◆ **THE PROBLEM**
Take the listing below and reproduce it in full. Change nothing.

◆ **RAW DATA**

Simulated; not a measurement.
{"formula": "CaMg2Co9", "space_group": "R-3m", "property": "magnetocrystalline anisotropy and orbital moments", "method": {"name": "r²SCAN with spin–orbit coupling, by second variation with a local stand-in for r²SCAN's exchange–correlation kernel in the spins' response", "program": "dft", "known_error": "On 20 ferromagnetic metals in our tests, given their measured structures and orders, it had the measured easy direction for 15 and the anisotropy constant within a factor of two for 10, but another order can reverse its sign."}, "notes": ["Orbital moments are means over a site's atoms, within atomic spheres, in second variation, and positive where parallel to the atom's spin.", "The anisotropy field is 2K/M, the magnetic hardness is √(K/μ₀M²), and the bound on the energy product is for a coercivity as large as that field.", "The finest k-mesh has 2,048 points, with 97 empty bands and a smearing of 0.1 eV.", "The anisotropy is for 0 K, and includes the dipolar energy. We haven't tested the orbital moments against measurements.", "An element's sites are numbered as they come in the structure.", "The remaining notes are on the crystal's structure and ground state.", "r²SCAN puts the magnetic metals Cr, Fe and Co too low in energy beside many of their compounds, so one that has been made can seem unstable, most of all where that element is among its competing phases.", "r²SCAN can give a metal moments that are too large, or that the real one lacks, and can choose the wrong order."], "caution": "Some of these results are doubtful; see the notes after them.", "structure": {"cell": {"a": 4.923, "c": 23.245}, "sites": [["Ca", "3a", 0, 0, 0], ["Mg", "6c", 0, 0, 0.1448], ["Co", "3b", 0, 0, 0.5], ["Co", "6c", 0, 0, 0.3343], ["Co", "18h", 0.165, 0.835, 0.2492]], "relaxed_in": "r²SCAN", "starting_structure": "a guess, made by putting other elements into another crystal's structure, and relaxing or resizing it with learned potentials"}, "values": {"anisotropy_constant_MJ_per_m3": 2.54, "anisotropy_energy_meV_per_magnetic_atom": 0.29, "easy_axis": "c", "direction_is_clear_of_the_k_point_error": true, "anisotropy_field_T": 6.0, "magnetic_hardness_parameter": 1.68, "bound_on_the_energy_product_kJ_per_m3": 225, "spin_magnetisation_T": 1.06, "orbital_moments_μB": {"spins along c": {"Ca": -0.005, "Co1": 0.071, "Co2": 0.111, "Co3": 0.091}, "spins along a": {"Ca": -0.002, "Co1": 0.063, "Co2": 0.069, "Co3": 0.081}}}, "ground_state": {"method": "r²SCAN", "program": "dft", "energy_above_hull_meV_per_atom": 86, "magnetic_order": "ferromagnetic"}, "notes_on_the_results": {"notes": ["Spin–orbit coupling is added to the collinear state by second variation. In r²SCAN the spin moments within atomic spheres are Ca −0.13, Mg −0.11, Co1 1.83, Co2 1.95, Co3 1.84 μB.", "The easy axis is c. Spins at right angles to it, along a, cost 0.287 meV per magnetic atom more, so K = 2.54 MJ/m³, to within about 0.04 from the k-points and their smearing.", "In meV per magnetic atom, the energy along a less that along c is made of +0.274 from spin–orbit coupling in second variation and +0.013 from the dipolar fields of every atom's moment (without a sample's shape). Half the change in each element's spin–orbit energy is Ca +0.001, Mg +0.000, Co +0.269. That splits what two elements cause together equally between them, and would add up to the first part if second order were exact.", "The DFT code's own check of how the spins respond is poor here, so second variation may be far off a self-consistent result."]}, "run_times": {"this_property": ["r²SCAN single point with force-theorem magnetic anisotropy, 2 runs (12 atoms, 256 k-points, spin-polarised): 25 s and 2.2 min (2,048-point k-mesh for the non-self-consistent bands) on 16 vCPUs (Intel Xeon).", "pymatgen, Ewald sums of magnetic dipoles: 2 s on 4 vCPUs (AMD EPYC).", "Together these used 41 vCPU-minutes."]}}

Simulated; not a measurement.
{"formula": "FrBiTe2", "space_group": "R-3m", "property": "electric field gradients and quadrupole couplings", "method": {"name": "r²SCAN+rVV10", "program": "dft", "known_error": "In our tests on 74 crystals, 83 quadrupole couplings of various elements lay typically 10% from the measured ones, and within 25% four times in five, though small ones can be far off."}, "notes": ["The gradients are for atoms at rest. Vzz is the tensor's principal value of largest size. A coupling is the size of eQVzz/h, for the isotope's tabulated quadrupole moment Q (Stone, IAEA, INDC(NDS)-0833, 2021, and for Bi arXiv:2503.19488). The gradients are calculated with harder PAW data than usual, which can change the gradients at elements other than Bi by about a tenth.", "Spin–orbit coupling is left out, which can move the gradients at and beside Bi and Te. In our tests it moved some heavy elements' by next to nothing, and Bi's in Bi₂Se₃ by over half.", "The remaining notes are on the crystal's structure and ground state.", "Rough estimates, from structures that learned potentials relaxed, put some other structures of this formula higher, and DFT didn't calculate them.", "Nearly all the compounds of Fr from which the hull is built are copies of like elements' compounds, so a missing competing phase is likelier than usual.", "Without spin–orbit coupling, the gap in r²SCAN+rVV10 of a compound of Pb, Bi or Po can be far wider than the real one, as it is in PbTe and Bi₂Te₃.", "With spin–orbit coupling a gap in r²SCAN+rVV10 is usually too narrow, so it needn't be nearer the real one than the gap without."], "values": {"sites": {"Fr": {"Vzz_1e21_V_per_m2": -26.1, "asymmetry": 0.0}, "Bi": {"Vzz_1e21_V_per_m2": 1.48, "asymmetry": 0.0, "Vzz_axis": "along c", "isotope": "209Bi", "quadrupole_coupling_size_MHz": 15.1, "highest_NQR_line_MHz": 2.52}, "Te": {"Vzz_1e21_V_per_m2": -6.08, "asymmetry": 0.0}}}, "structure": {"cell": {"a": 4.584, "c": 27.202}, "sites": [["Fr", "3a", 0, 0, 0], ["Bi", "3b", 0, 0, 0.5], ["Te", "6c", 0, 0, 0.2305]], "relaxed_in": "r²SCAN+rVV10", "starting_structure": "a guess, made by putting other elements into another crystal's structure, with its cell estimated from like compounds, by learned potentials and a fit to DFT's volumes"}, "ground_state": {"method": "r²SCAN+rVV10", "program": "dft", "energy_above_hull_meV_per_atom": 0, "magnetic_order": "none"}, "notes_on_the_results": {"notes": ["By Löwdin's projections, Bi's p orbital along the axis of Vzz holds 0.84 electrons, and the two across it 0.83 each on average. These counts move charge from anions to cations, so they compare only between sites with like neighbours, and to about 0.03 electron. In our tests an imbalance of under 0.2 electron followed the gradient poorly."]}, "run_times": {"this_property": ["r²SCAN+rVV10 single point with electric field gradients (4 atoms, 256 k-points, 800 eV cutoff): 47 s on 4 vCPUs (Intel Xeon).", "r²SCAN+rVV10 single point (4 atoms, 256 k-points): 32 s on 4 vCPUs (Intel Xeon).", "Together these used 5.3 vCPU-minutes."]}}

◆ **RESPONSE TO THE EXERCISE**
Simulated; not a measurement.
{"formula": "CaMg2Co9", "space_group": "R-3m", "property": "magnetocrystalline anisotropy and orbital moments", "method": {"name": "r²SCAN with spin–orbit coupling, by second variation with a local stand-in for r²SCAN's exchange–correlation kernel in the spins' response", "program": "dft", "known_error": "On 20 ferromagnetic metals in our tests, given their measured structures and orders, it had the measured easy direction for 15 and the anisotropy constant within a factor of two for 10, but another order can reverse its sign."}, "notes": ["Orbital moments are means over a site's atoms, within atomic spheres, in second variation, and positive where parallel to the atom's spin.", "The anisotropy field is 2K/M, the magnetic hardness is √(K/μ₀M²), and the bound on the energy product is for a coercivity as large as that field.", "The finest k-mesh has 2,048 points, with 97 empty bands and a smearing of 0.1 eV.", "The anisotropy is for 0 K, and includes the dipolar energy. We haven't tested the orbital moments against measurements.", "An element's sites are numbered as they come in the structure.", "The remaining notes are on the crystal's structure and ground state.", "r²SCAN puts the magnetic metals Cr, Fe and Co too low in energy beside many of their compounds, so one that has been made can seem unstable, most of all where that element is among its competing phases.", "r²SCAN can give a metal moments that are too large, or that the real one lacks, and can choose the wrong order."], "caution": "Some of these results are doubtful; see the notes after them.", "structure": {"cell": {"a": 4.923, "c": 23.245}, "sites": [["Ca", "3a", 0, 0, 0], ["Mg", "6c", 0, 0, 0.1448], ["Co", "3b", 0, 0, 0.5], ["Co", "6c", 0, 0, 0.3343], ["Co", "18h", 0.165, 0.835, 0.2492]], "relaxed_in": "r²SCAN", "starting_structure": "a guess, made by putting other elements into another crystal's structure, and relaxing or resizing it with learned potentials"}, "values": {"anisotropy_constant_MJ_per_m3": 2.54, "anisotropy_energy_meV_per_magnetic_atom": 0.29, "easy_axis": "c", "direction_is_clear_of_the_k_point_error": true, "anisotropy_field_T": 6.0, "magnetic_hardness_parameter": 1.68, "bound_on_the_energy_product_kJ_per_m3": 225, "spin_magnetisation_T": 1.06, "orbital_moments_μB": {"spins along c": {"Ca": -0.005, "Co1": 0.071, "Co2": 0.111, "Co3": 0.091}, "spins along a": {"Ca": -0.002, "Co1": 0.063, "Co2": 0.069, "Co3": 0.081}}}, "ground_state": {"method": "r²SCAN", "program": "dft", "energy_above_hull_meV_per_atom": 86, "magnetic_order": "ferromagnetic"}, "notes_on_the_results": {"notes": ["Spin–orbit coupling is added to the collinear state by second variation. In r²SCAN the spin moments within atomic spheres are Ca −0.13, Mg −0.11, Co1 1.83, Co2 1.95, Co3 1.84 μB.", "The easy axis is c. Spins at right angles to it, along a, cost 0.287 meV per magnetic atom more, so K = 2.54 MJ/m³, to within about 0.04 from the k-points and their smearing.", "In meV per magnetic atom, the energy along a less that along c is made of +0.274 from spin–orbit coupling in second variation and +0.013 from the dipolar fields of every atom's moment (without a sample's shape). Half the change in each element's spin–orbit energy is Ca +0.001, Mg +0.000, Co +0.269. That splits what two elements cause together equally between them, and would add up to the first part if second order were exact.", "The DFT code's own check of how the spins respond is poor here, so second variation may be far off a self-consistent result."]}, "run_times": {"this_property": ["r²SCAN single point with force-theorem magnetic anisotropy, 2 runs (12 atoms, 256 k-points, spin-polarised): 25 s and 2.2 min (2,048-point k-mesh for the non-self-consistent bands) on 16 vCPUs (Intel Xeon).", "pymatgen, Ewald sums of magnetic dipoles: 2 s on 4 vCPUs (AMD EPYC).", "Together these used 41 vCPU-minutes."]}}

Simulated; not a measurement.
{"formula": "FrBiTe2", "space_group": "R-3m", "property": "electric field gradients and quadrupole couplings", "method": {"name": "r²SCAN+rVV10", "program": "dft", "known_error": "In our tests on 74 crystals, 83 quadrupole couplings of various elements lay typically 10% from the measured ones, and within 25% four times in five, though small ones can be far off."}, "notes": ["The gradients are for atoms at rest. Vzz is the tensor's principal value of largest size. A coupling is the size of eQVzz/h, for the isotope's tabulated quadrupole moment Q (Stone, IAEA, INDC(NDS)-0833, 2021, and for Bi arXiv:2503.19488). The gradients are calculated with harder PAW data than usual, which can change the gradients at elements other than Bi by about a tenth.", "Spin–orbit coupling is left out, which can move the gradients at and beside Bi and Te. In our tests it moved some heavy elements' by next to nothing, and Bi's in Bi₂Se₃ by over half.", "The remaining notes are on the crystal's structure and ground state.", "Rough estimates, from structures that learned potentials relaxed, put some other structures of this formula higher, and DFT didn't calculate them.", "Nearly all the compounds of Fr from which the hull is built are copies of like elements' compounds, so a missing competing phase is likelier than usual.", "Without spin–orbit coupling, the gap in r²SCAN+rVV10 of a compound of Pb, Bi or Po can be far wider than the real one, as it is in PbTe and Bi₂Te₃.", "With spin–orbit coupling a gap in r²SCAN+rVV10 is usually too narrow, so it needn't be nearer the real one than the gap without."], "values": {"sites": {"Fr": {"Vzz_1e21_V_per_m2": -26.1, "asymmetry": 0.0}, "Bi": {"Vzz_1e21_V_per_m2": 1.48, "asymmetry": 0.0, "Vzz_axis": "along c", "isotope": "209Bi", "quadrupole_coupling_size_MHz": 15.1, "highest_NQR_line_MHz": 2.52}, "Te": {"Vzz_1e21_V_per_m2": -6.08, "asymmetry": 0.0}}}, "structure": {"cell": {"a": 4.584, "c": 27.202}, "sites": [["Fr", "3a", 0, 0, 0], ["Bi", "3b", 0, 0, 0.5], ["Te", "6c", 0, 0, 0.2305]], "relaxed_in": "r²SCAN+rVV10", "starting_structure": "a guess, made by putting other elements into another crystal's structure, with its cell estimated from like compounds, by learned potentials and a fit to DFT's volumes"}, "ground_state": {"method": "r²SCAN+rVV10", "program": "dft", "energy_above_hull_meV_per_atom": 0, "magnetic_order": "none"}, "notes_on_the_results": {"notes": ["By Löwdin's projections, Bi's p orbital along the axis of Vzz holds 0.84 electrons, and the two across it 0.83 each on average. These counts move charge from anions to cations, so they compare only between sites with like neighbours, and to about 0.03 electron. In our tests an imbalance of under 0.2 electron followed the gradient poorly."]}, "run_times": {"this_property": ["r²SCAN+rVV10 single point with electric field gradients (4 atoms, 256 k-points, 800 eV cutoff): 47 s on 4 vCPUs (Intel Xeon).", "r²SCAN+rVV10 single point (4 atoms, 256 k-points): 32 s on 4 vCPUs (Intel Xeon).", "Together these used 5.3 vCPU-minutes."]}}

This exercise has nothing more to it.